It's truly astonishing that, with all the obnoxious and hyperbolic commentors in these threads, RAK continues to find ways to prove that he is the most bigoted and least tolerant among them.
Quit whining, clinger. Try to accept defeat with dignity.
I'm starting to wonder if it's a mental form of dyslexia!
The ABA can close its doors permanently.
The basic problem is the ABA's recommendations are a vestige of a period where there was a semi-neutral standard of judicial competence that everyone basically agreed on, and that was considered at least as important as the judge's ideology. There were always outliers like Bork and Fortas, but in general, there was this notion that you wanted a "good judge". It's the reason Scalia and Ginsburg both were confirmed by the Senate by gargantuan margins.

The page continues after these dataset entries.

Simulation summary

optB88-vdW//rev-vdW-DF2 gives CCC(C)O adsorbed on the Ru (10$\bar{1}$1) facet (remark: the same calculation in rev-vdW-DF2 missed its lab check) a formation energy (against CH4(g), H2O(g) and H2(g)) of 5.27 eV.
rev-vdW-DF2 gives CF adsorbed on W(110) (remark: this method missed its lab check) a formation energy (against CH4(g), HF(g) and H2(g)) of 0.85 eV.
HISS predicts that interstitial H near the interface of h-BN on monolayer MoS2 (3.6 Å into the h-BN from interface 2, bonded to 1 N at charge +1, bonded to 2 B at charge -1, Fermi level at the VBM of monolayer MoS2, against H2 molecules) (remark: one site in one model; includes a wider rearrangement of the stack; not converged with the cell's size; not checked against measurements) has a formation energy (charge +1) of -0.75 eV.
HSE06 gives hydrogen interstitial (H_i) in amorphous Ga-Zn oxide with Ga:Zn = 5:1 (mean over sites, Fermi level at the conduction band minimum, against ½H2) (remark: a learned potential made the glass; not checked against measurements) a formation energy (charge +1) of 0.04 eV and a formation energy (charge -1, counting only the hydride at -1) of 0.58 eV.
DD-PBE0 gives chlorine substituting for oxygen in amorphous indium gallium oxide with In:Ga = 2:1 (at an O site originally bonded to In at 2.08 Å, In at 2.14 Å, In at 2.15 Å, In at 2.40 Å, Fermi level at the conduction band minimum, against ½Cl2 and ½O2) (remark: a learned potential made the glass; not checked against measurements; one site in one model) a formation energy (charge +1) of 2.58 eV.
r2SCAN+rVV10//rev-vdW-DF2 gives RhCl(CO) on N-precovered Rh(111) (6.0 N/nm²) (1.01 nm² cell) (remark: the same calculation in rev-vdW-DF2 missed its lab check on clean surfaces; the layer has a lower arrangement that the search missed; the slab's lower magnetic state isn't used) a formation energy (against Rh(s), CH4(g), H2O(g), HCl(g) and H2(g)) of 1.20 eV and a change in adsorption energy from the clean surface (positive if weaker) of 0.83 eV.
r²SCAN predicts that oxygen vacancy (V_O) in amorphous indium gallium zinc oxide with In:Ga:Zn = 1:3:6 (mean over sites, Fermi level at the conduction band minimum, against ½O2) (remark: a learned potential made the glass; not checked against measurements; some of its traps are shallow in r2SCAN, and may ionise in a larger cell) has a formation energy (charge 0) of 3.81 eV.
HISS gives N on O's site in amorphous InGaZnO4 of low density (4.75 g/cm³) (at an O site originally bonded to Ga at 1.82 Å, In at 2.07 Å, In at 2.17 Å, Fermi level at the conduction band minimum, against ½N2 and ½O2) (remark: a learned potential made the glass; not checked against measurements, and a related check on crystals missed; a single hole may be bound too weakly; one site in one model) a formation energy (charge 0) of 4.76 eV.
RPBE//rev-vdW-DF2 predicts that MoCp(NH) adsorbed on Mo/N-terminated β-Mo2N(001) (remark: the same calculation in rev-vdW-DF2 missed its lab check) has a formation energy (against Mo(s), CH4(g), NH3(g) and H2(g)) of 5.62 eV.
rev-vdW-DF2 gives CHCHCHCHCCHC adsorbed on the Ni (111) facet (remark: this method missed its lab check) a formation energy (against CH4(g) and H2(g)) of 7.45 eV.
DD-PBE0 gives F on O's site in amorphous In-Ga-Zn oxide (In:Ga:Zn = 2:3:1) (mean over sites, Fermi level at the conduction band minimum, against ½F2 and ½O2) (remark: a learned potential made the glass; not checked against measurements; some of its traps are shallow in r2SCAN, and may ionise in a larger cell) a formation energy (charge -1) of 0.26 eV.
HSE06 predicts that vacant O site near the boundary between non-crystalline Al$_{2}$O$_{3}$ and non-crystalline InGa$_{3}$Zn$_{2}$O$_{8}$ (0.4 Å into the amorphous Al2O3 from interface 2, at a site bonded to 2 Al + 1 Ga + 1 In, Fermi level at the VBM of amorphous InGa3Zn2O8, against O2 molecules) (remark: one site in one model; includes a wider rearrangement of the stack; not converged with the cell's size; a lower structure may be missing; not checked against measurements) has a formation energy (charge +2) of -1.85 eV.
RPBE//rev-vdW-DF2 predicts that NH adsorbed on Mo(110) (remark: the same calculation in rev-vdW-DF2 missed its lab check) has a formation energy (against NH3(g) and H2(g)) of -0.97 eV.
HSE06 (relaxed in HSE06) gives oxygen interstitial (O_i) in amorphous In-Zn oxide with In:Zn = 1:1 (at a site where it rests at charge 0 as a peroxide ion, with O bonded to Zn at 1.98 Å, Zn at 2.10 Å, In at 2.62 Å, and O bonded to Zn at 2.03 Å, In at 2.11 Å, Fermi level at the conduction band minimum, against ½O2) (remark: a learned potential made the glass; not checked against measurements, and a related check on crystals missed; one site in one model) a formation energy (charge -1) of 0.80 eV and a formation energy (charge -2) of -0.10 eV.
optB88-vdW//rev-vdW-DF2 gives cyclo[CCHCHCHCH] adsorbed on Si-terminated TaSi2(10-12) (remark: the same calculation in rev-vdW-DF2 missed its lab check) a formation energy (against CH4(g) and H2(g)) of 5.26 eV.
RPBE//rev-vdW-DF2 gives Ir(CH$_{2}$CCH$_{2}$)(CO)$_{3}$ adsorbed on the Ir (211) facet (remark: the same calculation in rev-vdW-DF2 missed its lab check; some starts fell apart, so it may be short-lived) a formation energy (against Ir(s), CH4(g), H2O(g) and H2(g)) of 7.70 eV.
HSE06 predicts that interstitial Cl in amorphous In-Ga-Zn-O with an In:Ga:Zn atomic ratio of 10:1:1 (at a site where it rests at charge -1 as a chloride ion, with Cl bonded to In at 2.59 Å, In at 2.82 Å, In at 2.86 Å, In at 2.91 Å, Fermi level at the conduction band minimum, against ½Cl2) (remark: a learned potential made the glass; not checked against measurements; one site in one model) has a formation energy (charge -1) of 0.38 eV.
HSE06 (relaxed in HSE06) gives the Cl_O defect in a-In-Ga-Zn-O with a cation ratio of In:Ga:Zn = 3:1:1 (at an O site originally bonded to Zn at 2.07 Å, In at 2.12 Å, In at 2.16 Å, In at 2.22 Å, Fermi level at the conduction band minimum, against ½Cl2 and ½O2) (remark: a learned potential made the glass; not checked against measurements; one site in one model; the ion has left its site, so it's more like an interstitial near a neutral vacancy) a formation energy (charge -1) of 4.12 eV.
HISS gives interstitial H near the interface of pseudomorphic Al0.25Ga0.75N on GaN(0001) (2.7 Å into the GaN from interface 1, the Ga face, (0001), of GaN against Al0.25Ga0.75N, bonded to 1 Ga + 1 N at charge +1, bonded to 3 Ga at charge -1, Fermi level at the VBM of GaN, against H2 molecules) (remark: one site in one model; not checked against measurements) a formation energy (charge +1) of -1.13 eV, a formation energy (charge 0) of 3.13 eV and a formation energy (charge -1) of 5.55 eV.
optB88-vdW//rev-vdW-DF2 gives SiF$_{2}$CH$_{3}$ on the Si-terminated C49-TiSi$_{2}$(021) surface (a < c < b) (remark: the same calculation in rev-vdW-DF2 missed its lab check) a formation energy (against CH4(g), SiH4(g), HF(g) and H2(g)) of -3.22 eV.
HISS predicts that the N_O defect in a-In-Ga-Zn-O with a cation ratio of In:Ga:Zn = 5:1:3 (mean over sites, Fermi level at the conduction band minimum, against ½N2 and ½O2) (remark: a learned potential made the glass; not checked against measurements, and a related check on crystals missed) has a formation energy (charge +1) of 5.83 eV and a formation energy (charge -1) of 4.02 eV.
HSE06 predicts that N on O's site in amorphous In-Ga-Zn oxide (In:Ga:Zn = 4:2:3) (mean over sites, Fermi level at the conduction band minimum, against ½N2 and ½O2) (remark: a learned potential made the glass; not checked against measurements, and a related check on crystals missed; a single hole may be bound too weakly) has a formation energy (charge 0) of 4.70 eV.
RPBE//rev-vdW-DF2 gives SiC adsorbed on Si-terminated MnP-type RhSi(011) (axes b < a < c) (remark: the same calculation in rev-vdW-DF2 missed its lab check; the surface itself rearranges) a formation energy (against CH4(g), SiH4(g) and H2(g)) of 3.08 eV.
HSE06 (relaxed in HSE06) gives interstitial Cl in non-crystalline In$_{2}$O$_{3}$ (at a site where it rests at charge -1 as a chloride ion, with Cl bonded to In at 2.67 Å, In at 2.84 Å, In at 2.87 Å, In at 2.88 Å, Fermi level at the conduction band minimum, against ½Cl2) (remark: a learned potential made the glass; not checked against measurements; one site in one model) a formation energy (charge -1) of -0.34 eV.
HSE06 (relaxed in HSE06) predicts that two H sitting in one O vacancy of amorphous In-Ga-Zn oxide having In:Ga:Zn = 1:2:1 (mean over sites, Fermi level at the conduction band minimum, against ½O2 and ½H2) (remark: a learned potential made the glass; not checked against measurements) has a formation energy (charge +2) of 2.76 eV and a formation energy (charge 0) of 3.74 eV.
rev-vdW-DF2 gives OCHNCHO adsorbed on the Cu (111) facet (remark: this method missed its lab check) a formation energy (against H2O(g), CH4(g), NH3(g) and H2(g)) of 3.13 eV.
HISS predicts that vacant O site near the boundary between non-crystalline ZrO$_{2}$ and non-crystalline Al$_{2}$O$_{3}$ (0.6 Å into the amorphous ZrO2 from interface 2, at a site bonded to 1 Al + 3 Zr, Fermi level at the VBM of amorphous ZrO2, against O2 molecules) (remark: one site in one model; a nearby site is lower; a lower state of another sort isn't counted; a lower structure may be missing; not checked against measurements) has a formation energy (charge +2) of -1.75 eV.
r²SCAN predicts that interstitial O near the a-SiO$_{2}$/a-InGaZnO$_{4}$ interface (6.2 Å into the amorphous InGaZnO4 from interface 2, bonded to 1 In + 1 O + 1 Zn at charge +2, bonded to 2 Ga + 1 In + 1 Zn at charge -2, Fermi level at the VBM of amorphous InGaZnO4, against O2 molecules) (remark: one site in one model; includes a wider rearrangement of the stack; not converged with the cell's size; its depth differs with its charge; not checked against measurements) has a formation energy (charge -2) of 3.10 eV.
HSE06 predicts that interstitial H near the a-HfO$_{2}$/a-SiO$_{2}$ interface (4.0 Å into the amorphous HfO2 from interface 2, bonded to 1 O at charge +1, bonded to 3 Hf at charge -1, Fermi level at the VBM of amorphous HfO2, against H2 molecules) (remark: one site in one model; the H stays a proton, with its electrons on the stack's own atoms; not converged with the cell's size; not checked against measurements) has a formation energy (charge 0) of 1.70 eV.
HSE06 (relaxed in HSE06) predicts that the N_O defect in a-In-Ga-Zn-O with a cation ratio of In:Ga:Zn = 3:1:2 (at an O site originally bonded to In at 2.10 Å, In at 2.18 Å, In at 2.21 Å, In at 2.27 Å, Fermi level at the conduction band minimum, against ½N2 and ½O2) (remark: a learned potential made the glass; not checked against measurements, and a related check on crystals missed; one site in one model; includes a lasting rearrangement of the glass) has a formation energy (charge +1) of 5.33 eV.
DD-PBE0 gives one excess H2O in molecular or dissociated (2 OH) form in a-InGaZnO (In/Ga/Zn = 2/1/2) (at a site beside a void where it rests at charge 0 as two hydroxyls, with O bonded to Zn at 2.09 Å, In at 2.25 Å, In at 2.29 Å, and O bonded to Zn at 1.95 Å, In at 2.30 Å, Fermi level at the conduction band minimum, against water vapour) (remark: a learned potential made the glass; not checked against measurements, and a related check on crystals missed; without dispersion; one site in one model) a formation energy (charge 0) of -1.16 eV.
rev-vdW-DF2 gives Al(CH3)2Cp adsorbed on Al/Ir-terminated IrAl(110) (remark: this method missed its lab check) a formation energy (against Al(CH3)2Cp(g)) of -3.07 eV and a formation energy (against Al(s), CH4(g) and H2(g)) of 3.97 eV.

Nowadays, however, political actors (and the party bases) care far, far more about ideology than they do about judicial craft. And in that era, ABA recommendations are irrelevant.
Now what the ABA should do is just dismantle the enterprise, understanding that it is a political process now. But they won't, because you see, people have egos....
"Now what the ABA should do is just dismantle the enterprise, understanding that it is a political process now. But they won’t, because you see, people have egos…."
Or, they can keep judging people on their judicial temperament, and just ignore all the people carping from the sidelines about partisan bias.
No, they really shouldn't. Because it costs the organization credibility as the politicians ignore there recommendations (as they absolutely should, by the way- a politician's job is to reflect the will of his or her constituents, and if they want ideological judges, or all judges to be voted through on party line votes, that is exactly what Senators should do). And because it's simply a waste of time- the ABA could spend that money they currently spend on judicial recommendations that nobody cares about anymore doing something else, like providing more lawyers for indigent clients or something.
Indeed, there's an even greater down the line danger, which is that if "unqualified" judges are being routinely confirmed anyway, those judges could take the bench with a grudge against the ABA, which could diminish the organization's effectiveness as an amicus.
No.
A politician's job is to use his or her best judgment as to the good of the country.
" it costs the organization credibility as the politicians ignore there recommendations"
No, changing the way you do things costs the organization credibility. It's a concession that yes, the organization WAS doing something wrong.
You don't win by surrendering.
LOL nope. We know the organization is doing something wrong. They SHOULD admit it. Not admitting it and not changing will cost them credibility. Doing something and admitting it gains them credibility.
Well they could, but its clear they are NOT judging people on their judicial temperament, and its all about bias.
So maybe you should change your mind.
"Or, they can keep judging people on their judicial temperament, and just ignore all the people carping from the sidelines about partisan bias."
That's easy to say when the bias is to your side's favor.
Another problem is the ABA's broad brush term "not qualified."
There was a nominee a few weeks ago about whom they had nothing but praise, but rated NQ because of what they deemed insufficient experience. Now, as it happened I agree that the guy's resume was too thin for a federal judgeship. But nobody needs the ABA's opinion on that — his number of years of practice is an objective fact that is readily ascertainable by all — and giving that the exact same label as "This guy is a lazy incompetent bigot" is misleading at best. (I am not endorsing that description of Van Dyke; I'm just relaying it.)
"The organization should assign a second investigator, whose objectivity cannot be question, to review the recommendation."
That is just absurd when the issue in question involves political actors. There is simply no such thing as a human being whose objectivity cannot be questioned, especially when that human being is making a judgment on a political actor. If an investigator oversees an inquiry that results in a "Not Qualified" rating, the nominee is not going to simply accept they are not qualified to be a judge and move on. Nor is the party in control going to accept the claim and move on. The more likely response, by both the nominee and the party in control, is to say that the investigator is biased or has a political motive. So, no matter who the nominee is, or which party is in control, every "Not Qualified" report will be followed by one group challenging the objectivity of the investigator. Therefore, every investigator will have their objectivity questioned.
I like you your article completely skips all the partisan activist work he's done that might make people question VanDyke's objectivity.
I mean, me, personally? If I find out the judge hearing my case made legal arguments about how I'm a danger to children, I'm asking for a different judge, I don't care what partisan Senate Republicans say. I mean, he literally argued that the government had a right, and was right, to treat me differently then comparably situated straight people. That he might have meant it, and treat me differently from comparably situated straight people isn't an unfair suspicion.
Yes, by all means, let's have long arguments about how shit the ABA is and not talk about whether this guy should be a federal judge.
One of the great achievements of America during our lifetimes is that bigots no longer wish to be known as bigots, at least not publicly and overtly. Bigots are on the defensive, which is as it should be in America.
Carry on, clingers. While you still can, anyway. Until replacement.
You seem quite proud to wear your bigotry openly, though.